Under magnetic fields, quantum magnets often undergo exotic phase transitions with various kinds of order. The discovery of a sequence of fractional magnetization plateaus in the Shastry-Sutherland compound SrCu2(BO3)(2) has played a central role in the high-field research on quantum materials, but so far this system could only be probed up to half the saturation value of the magnetization. Here, we report the first experimental and theoretical investigation of this compound up to the saturation magnetic field of 140 T and beyond. Using ultrasound and magnetostriction techniques combined with extensive tensor-network calculations (iPEPS), several spin-supersolid phases are revealed between the 1/2 plateau and saturation (1/1 plateau).
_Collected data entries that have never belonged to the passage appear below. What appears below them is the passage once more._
1. Ta0.52Si0.24Ba0.2Zr0.04O2.06 glass: ML-r2SCAN with HSE06's shift (remark: a learned potential made the glass; this method failed a lab check) predicted Tauc optical gap 5.0 eV
2. PbSnO3/LaAl0.25Sc0.75O3 on SrTiO3(001): an ML model of a dielectric-dependent hybrid+SOC (remark: this method failed a lab check) E_v(PbSnO3) - E_v(LaAl0.25Sc0.75O3) 0.5 eV
3. HoNaP4O12 (space group P3, no. 143): ML-r2SCAN+rVV10 (remark: without LO-TO splitting) highest Γ-point phonon frequency 1306 cm-1
4. Fe3CoNi4O12 (space group P-1, no. 2): ML-r2SCAN shear modulus 94 GPa
5. β-Al0.5In0.25Ga1.25O3/β-Al1.5In0.5O3, strained to β-Ga2O3 (−201): an ML model of a dielectric-dependent hybrid+SOC (remark: this method failed a lab check) E_c(β-Al1.5In0.5O3) - E_c(β-Al0.5In0.25Ga1.25O3) 0.7 eV
6. F-43m InAs(110) on P-3m1 MgBr2(0001): ML-r2SCAN+rVV10 with HSE06 band edges E_v(InAs) - E_v(MgBr2) 2.9 eV
7. Ge0.52Se0.26S0.13Te0.09 glass: ML-r2SCAN+rVV10 (remark: a learned potential made the glass) formation energy per atom (E_form) -0.1 eV atom⁻¹
8. TlZnLa (space group P6_3/mmc, no. 194): ML-r2SCAN shear modulus 40 GPa
9. VIr3 on ZnO(0001): ML-r2SCAN with HSE06 band edges (remark: this method failed a lab check) Schottky barrier to the conduction band -0.5 eV
10. GaPd3Ni (space group C2/m, no. 12): ML-r2SCAN shear modulus 50 GPa
11. BeScAlTiO6 (space group P212121): ML-r2SCAN K_0 203 GPa
12. Sn14Al2La3Ca3 (space group Immm, no. 71): ML-r2SCAN shear modulus 24 GPa
13. Cu2CrRaP2O9 (space group P1, no. 1), (001) surface, from the bulk band edges: ML-r2SCAN+U IP 4.3 eV
14. tetragonal MgF2 (110) grown on tetragonal AgAlSe2 (101): ML-r2SCAN+rVV10 with HSE06 band edges E_v(MgF2) - E_v(AgAlSe2) -5.7 eV
15. Pd4Tb3Si4 (space group Immm, no. 71): ML-r2SCAN bulk resistivity at room temperature 50 μΩ·cm
16. Ga5RhTi (space group Pm, no. 6), (100) surface: ML-RPBE RPBE E_ad(COOH) -0.6 eV
17. CuIn3Na2P5Se2 (space group P-1, no. 2), Cu on the In site (Cu_{In}): ML-r2SCAN+rVV10 with HSE06 band edges (remark: further charges may be stable) transition level ε(0/-1) measured from the VBM 0.4 eV
18. AlInMg (space group P-1, no. 2): ML-r2SCAN enthalpy of formation 0.0 eV atom⁻¹
19. AlCuGeSiP4 (space group I-4, no. 82), (110) surface: ML-r2SCAN E_surf 1.0 J/m²
20. MnNi2SbPt4 (space group P4/mmm, no. 123): ML-r2SCAN enthalpy of formation -0.3 eV atom⁻¹
21. YInO3/NaNb0.75Sb0.25O3, strained to NaNbO3 (001): an ML model of a dielectric-dependent hybrid+SOC (remark: this method failed a lab check) E_c(NaNb0.75Sb0.25O3) - E_c(YInO3) -1.7 eV
22. Ti3Mg2Li4O10 (space group C2/c, no. 15), (001) surface: ML-r2SCAN+U IP 5.2 eV
23. Fe2O(PO4) (space group C2/c): ML-r2SCAN+U and HSE06 high-frequency dielectric constant 5.0
24. Cd0.1875Mg0.8125Te/CdTe on CdTe(110): ML-HSE06+SOC (remark: this method failed a lab check) E_v(Cd0.1875Mg0.8125Te) - E_v(CdTe) -0.5 eV
25. C5H6TiN8 (space group Fdd2, no. 43): ML-r2SCAN+rVV10 effective mass of a hole (m*_h) 7 m₀
26. K2GeSe3 (space group P-1), N on Se's site, in the growth that favours it most: ML-r2SCAN+rVV10 with HSE06 band edges (remark: further charges may be stable) formation energy for E_F in the middle of the band gap 2.7 eV
27. Hf2Te (space group C2/m): ML-r2SCAN (remark: without LO-TO splitting) highest Γ-point phonon frequency 180 cm-1
28. Sr2GaTaO6 (space group I4/m), La on Sr's site, in the growth that favours it most: ML-r2SCAN with HSE06 band edges (remark: further charges may be stable) formation energy for E_F in the middle of the band gap -0.6 eV
29. W (110) contact to single-layer antimonene: ML-r2SCAN+rVV10 with HSE06 band edges (remark: this method failed a lab check) Schottky barrier to the conduction band 0.9 eV
30. dizirconium silicide (space group I4/mcm, no. 140): ML-r2SCAN average linear thermal expansivity at room temperature 7 10⁻⁶/K
31. Al2CdGeP4 (space group I-42m, no. 121), P monovacancy (V_{P}): ML-DD-RSH-CAM (remark: further charges may be stable) transition level ε(+1/0) measured from the VBM 1.2 eV
32. zirconium boron oxynitride glass (Zr0.91B0.09O0.206N1.166): ML-r2SCAN+rVV10 (remark: a learned potential made the glass) tensile modulus 156 GPa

Neural-network predictions for real and hypothetical materials (not calculations)

ML-r2SCAN+rVV10 run on nickel(111)/TaN-terminated ditantalum nitride (10−11) (ε-Fe2N structure) (remark: this method failed a lab check) finished: interface separation energy = 3.4 J/m2
ML-r2SCAN+rVV10 run on YGa2(10-11) [P6/mmm]/silicon(100) [Fd-3m] stack (remark: this method failed a lab check) finished: work of separation per unit area = 2.1 J/m2
ML-r2SCAN meta-GGA run on (102) AgF6NaSi surface (P2_12_12) finished: specific surface energy = 0.3 J/m2
ML-r2SCAN+rVV10 run on yttrium sesquicarbide (100) [I-43d]/silicon(100) [Fd-3m] stack (remark: this method failed a lab check) finished: work of separation per unit area = 2.2 J/m2
ML-r2SCAN+U run on MnHf2O6 (P42/mnm), at 300 K finished: isotope-pure lattice thermal conductivity (LTC) = 14 W m-1 K-1
ML-HSE06 hybrid DFT run on ordered Ba1.5Ca0.5RaAg3As3 (P-1) finished: clamped-ion dielectric permittivity ε(∞) = 11
ML-r2SCAN with HSE06's shift run on amorphous Ta17.5B15.5O67 (remark: a learned potential made the glass; this method failed a lab check) finished: predicted E_Tauc = 4.9 eV
ML-r2SCAN+U run on AgCrF6Sr (P2_1/c) finished: predicted band-gap energy = 3.3 eV
ML-r2SCAN with HSE06 band edges run on CuBO2 (I-42d), Mg on Cu's site, in the growth that favours it most (remark: further charges may be stable) finished: midgap formation energy = 1.4 eV
ML-HSE06+SOC run on Ge0.96875Sn0.03125/Si0.5Ge0.5, coherently strained to (001)-oriented Si0.75Ge0.25 (remark: this method failed a lab check) finished: valence band lineup (Ge0.96875Sn0.03125 measured from Si0.5Ge0.5) = 0.6 eV
ML-RPBE run on (110) Au8BLaLiPd6Ti2 surface (P4/mmm) finished: energy of hydrogen adsorption with the revised Perdew–Burke–Ernzerhof (RPBE) functional = -0.3 eV
ML-r2SCAN meta-GGA run on AsLa2Zn7 (P-4m2) finished: plasma energy ħω_p = 4.1 eV
ML-r2SCAN meta-GGA run on MnS4Sb2 (P2_12_12) (remark: without LO-TO splitting) finished: highest optical phonon frequency at Γ = 342 cm⁻¹
ML-r2SCAN+U on a learned potential's paths run on LiMnInF6 (P321), Li migration by the vacancy mechanism, charge: 1, path: the easiest finished: activation energy for migration = 0.8 eV
ML-r2SCAN meta-GGA run on Ba7F8In2Se6 (C2/m), point defect V_Se^{0}, in the selenium-rich limit finished: formation energy = 1.8 eV
ML-r2SCAN+rVV10 run on C13H17Cl2NO (P2_1) finished: effective mass of electrons = 7 m_0
ML-r2SCAN meta-GGA run on titanium aluminum carbide 312–indium phosphide (110) interface finished: specific interfacial energy = -1.0 J/m2
ML-r2SCAN+rVV10 run on Dy2Zn2Au (P4/mbm) finished: formation enthalpy = -0.6 eV/atom
ML-r2SCAN meta-GGA run on (11-1) Ag5AlNi3W2Zn7 surface (P-1) finished: specific surface energy = 1.3 J/m2
an ML model of the study of adsorption in HSE06 (starting from r2SCAN's structures) run on (210) CoNb8Si3 surface (P4/mcc) finished: H adsorption energy (HSE06) = -1.2 eV
ML-r2SCAN meta-GGA run on Au3GaNi4Y6Zn12 (P4/mmm) finished: plasma energy ħω_p = 3.7 eV
ML-DD-r2SCANH with spin-orbit coupling run on RbH9C10N4 (P1) finished: predicted band-gap energy = 6.0 eV
ML-r2SCAN+rVV10 with HSE06 band edges run on antimony(0001)/calcium fluoride (110) (fluorite structure) finished: φBn = 5.3 eV
ML-r2SCAN meta-GGA run on Au4Ge13Na9Tb2 (R3) finished: shear elastic modulus = 25 GPa
ML-r2SCAN+rVV10 run on CaHgF4 (I4mm) finished: formation enthalpy = -3.0 eV/atom
ML-HSE06 hybrid DFT run on Mg4GeS6 (Cc) finished: clamped-ion dielectric permittivity ε(∞) = 4.3
ML-r2SCAN+rVV10 run on zinc selenide (111)B [F-43m]/lead sulfide (111) [Fm-3m] stack (remark: this method failed a lab check) finished: work of separation per unit area = 0.8 J/m2
ML-GGA-PBEsol run on (103) Ir5Os4 surface (I4/mmm) finished: specific surface energy = 3.5 J/m2
ML-r2SCAN meta-GGA run on (100) Nb5P2 surface (C2/c) finished: ΔE_ads(NH3) at the r²SCAN level = -1.3 eV
ML-r2SCAN meta-GGA run on ordered Li2ZnSi0.5Ge0.5S4 (C2), single Li ↔ Zn site swap, charge: 0 finished: formation energy of a close antisite pair = 0.5 eV
ML-r2SCAN meta-GGA run on (001) AuIrSn2 surface (P2_1) finished: work function = 4.5 eV
ML-r2SCAN+rVV10 run on Ag2NiSe2 (Pbam) finished: formation enthalpy = -0.1 eV/atom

Values estimated by a neural network for known or invented materials (not calculations).

ML-r2SCAN+rVV10 run on amorphous Zn-W-Ge-Ga-O (cation ratio Zn:W:Ge:Ga = 73:13:12:2) (remark: a learned potential made the glass) finished: Young's modulus of elasticity = 78 GPa
ML-r2SCAN+rVV10 run on amorphous boron-oxygen-hydrogen (78 at.% B, 8 at.% O and 14 at.% H, ρ = 2.402 g/cm³) (remark: a learned potential made the glass) finished: Young's modulus of elasticity = 330 GPa
ML-r2SCAN+rVV10 run on amorphous germanium-antimony-tellurium-selenium (15 at.% Ge, 41 at.% Sb, 19 at.% Te and 25 at.% Se) (remark: a learned potential made the glass) finished: Young's modulus of elasticity = 25 GPa
ML-r2SCAN+rVV10 run on amorphous Ca-doped Ta2O5 (12 cation % Ca) (remark: a learned potential made the glass) finished: Young's modulus of elasticity = 88 GPa
ML-r2SCAN+rVV10 run on amorphous Hf/Si-doped Al2O3 (13 cation % Hf and 9 cation % Si) (remark: a learned potential made the glass) finished: Young's modulus of elasticity = 150 GPa
ML-r2SCAN+rVV10 run on amorphous Y55Zn29Sc16 oxynitride with 9% N (remark: a learned potential made the glass) finished: Young's modulus of elasticity = 108 GPa
ML-r2SCAN+rVV10 run on amorphous Si-P-B-O (cation ratio Si:P:B = 44:43:13) (remark: a learned potential made the glass) finished: Young's modulus of elasticity = 54 GPa
ML-r2SCAN+rVV10 run on amorphous Sn69Hf31 oxide (remark: a learned potential made the glass) finished: Young's modulus of elasticity = 134 GPa
ML-r2SCAN+rVV10 run on amorphous Si84Y10B6 oxide (remark: a learned potential made the glass) finished: Young's modulus of elasticity = 64 GPa
ML-r2SCAN+rVV10 run on amorphous Si-Hf-Zr-Ta-O (cation ratio Si:Hf:Zr:Ta = 60:20:17:3) (remark: a learned potential made the glass) finished: Young's modulus of elasticity = 78 GPa
ML-r2SCAN+rVV10 run on amorphous Zn-Te-Sn-O (cation ratio Zn:Te:Sn = 70:18:12) (remark: a learned potential made the glass) finished: Young's modulus of elasticity = 85 GPa
ML-r2SCAN+rVV10 run on amorphous Ga-In-Ta-O (cation ratio Ga:In:Ta = 40:33:27) (remark: a learned potential made the glass) finished: Young's modulus of elasticity = 103 GPa
ML-r2SCAN+rVV10 run on amorphous (Te0.52Ge0.42Ti0.06)O2 (remark: a learned potential made the glass) finished: Young's modulus of elasticity = 52 GPa
ML-r2SCAN+rVV10 run on amorphous germanium-tellurium-selenium-sulfur (28 at.% Ge, 14 at.% Te, 35 at.% Se and 23 at.% S) (remark: a learned potential made the glass) finished: Young's modulus of elasticity = 15 GPa
ML-r²SCAN run on amorphous zirconium-silicon-nitrogen (10 at.% Zr, 81 at.% Si and 9 at.% N) (remark: a learned potential made the glass; the modulus is about 15% above a fully relaxed glass's) finished: Young's modulus of elasticity = 106 GPa
ML-r2SCAN+rVV10 run on amorphous Si-Ca-B-O (cation ratio Si:Ca:B = 71:18:11) (remark: a learned potential made the glass) finished: Young's modulus of elasticity = 60 GPa
ML-r2SCAN+rVV10 run on amorphous B46Y24P17Ni13 oxide (remark: a learned potential made the glass) finished: Young's modulus of elasticity = 70 GPa
ML-r2SCAN+rVV10 run on amorphous Pb-Hf-Si-O (cation ratio Pb:Hf:Si = 53:35:12) (remark: a learned potential made the glass) finished: Young's modulus of elasticity = 53 GPa
ML-r2SCAN+rVV10 run on amorphous Hf-In-Ta-O (cation ratio Hf:In:Ta = 51:30:19) (remark: a learned potential made the glass) finished: Young's modulus of elasticity = 126 GPa
ML-r2SCAN+rVV10 run on amorphous Hf44Ga29Mg27 oxide (remark: a learned potential made the glass) finished: Young's modulus of elasticity = 132 GPa
ML-r²SCAN run on amorphous iron-nickel-barium-boron (60 at.% Fe, 15 at.% Ni, 4 at.% Ba and 21 at.% B) (remark: a learned potential made the glass; the modulus is about 15% above a fully relaxed glass's) finished: Young's modulus of elasticity = 132 GPa
ML-r2SCAN+rVV10 run on amorphous (Ga0.57Al0.43)2O3 (remark: a learned potential made the glass) finished: Young's modulus of elasticity = 133 GPa
ML-r2SCAN+rVV10 run on amorphous Sn66Ga25Zn9 oxide (remark: a learned potential made the glass) finished: Young's modulus of elasticity = 128 GPa
ML-r2SCAN+rVV10 run on amorphous Ge43S45Te12 (remark: a learned potential made the glass) finished: Young's modulus of elasticity = 27 GPa
ML-r2SCAN+rVV10 run on amorphous Hf53Si28Al14Co5 oxide (remark: a learned potential made the glass) finished: Young's modulus of elasticity = 116 GPa
ML-r2SCAN+rVV10 run on amorphous Nb-In-Ge-Te-O (cation ratio Nb:In:Ge:Te = 55:29:12:4) (remark: a learned potential made the glass) finished: Young's modulus of elasticity = 77 GPa
ML-r2SCAN+rVV10 run on amorphous Hf24.5Si7.7Al2.8O57.9N7.2 (remark: a learned potential made the glass) finished: Young's modulus of elasticity = 137 GPa
ML-r2SCAN+rVV10 run on amorphous Se33Zn32Ga19In16 oxide (remark: a learned potential made the glass) finished: Young's modulus of elasticity = 71 GPa
ML-r2SCAN+rVV10 run on amorphous Si64Te36 oxide (remark: a learned potential made the glass) finished: Young's modulus of elasticity = 55 GPa
ML-r2SCAN+rVV10 run on amorphous P28.5Y4.6O44.1N22.7 (remark: a learned potential made the glass) finished: Young's modulus of elasticity = 96 GPa
ML-r2SCAN+rVV10 run on amorphous indium-tellurium-selenium (3 at.% In, 89 at.% Te and 8 at.% Se) (remark: a learned potential made the glass) finished: Young's modulus of elasticity = 19 GPa
ML-r2SCAN+rVV10 run on amorphous (Si0.86Ti0.14)O2 (remark: a learned potential made the glass) finished: Young's modulus of elasticity = 63 GPa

Quite remarkably, the sound velocity of the 1/2 plateau exhibits a drastic decrease of -50%, related to the tetragonal-to-orthorhombic instability of the checkerboard-type magnon crystal. The unveiled nature of this paradigmatic quantum system is a new milestone for exploring exotic quantum states of matter emerging in extreme conditions. The Shastry-Sutherland compound SrCu2(BO3)(2) is a frustrated magnet that displays multiple magnetization plateaus in high magnetic fields. Nomura et al. report ultrasound and magnetostriction experiments reaching the saturation field for the first time and reveal new features in the phase diagram.

Automated summary

The study investigates the Shastry-Sutherland compound SrCu2(BO3)(2) and reveals several spin-supersolid phases between the 1/2 plateau and saturation (1/1 plateau) for the first time. The properties of this quantum system highlight the emergence of exotic quantum states of matter in extreme conditions and have important implications for exploring quantum materials under high magnetic fields.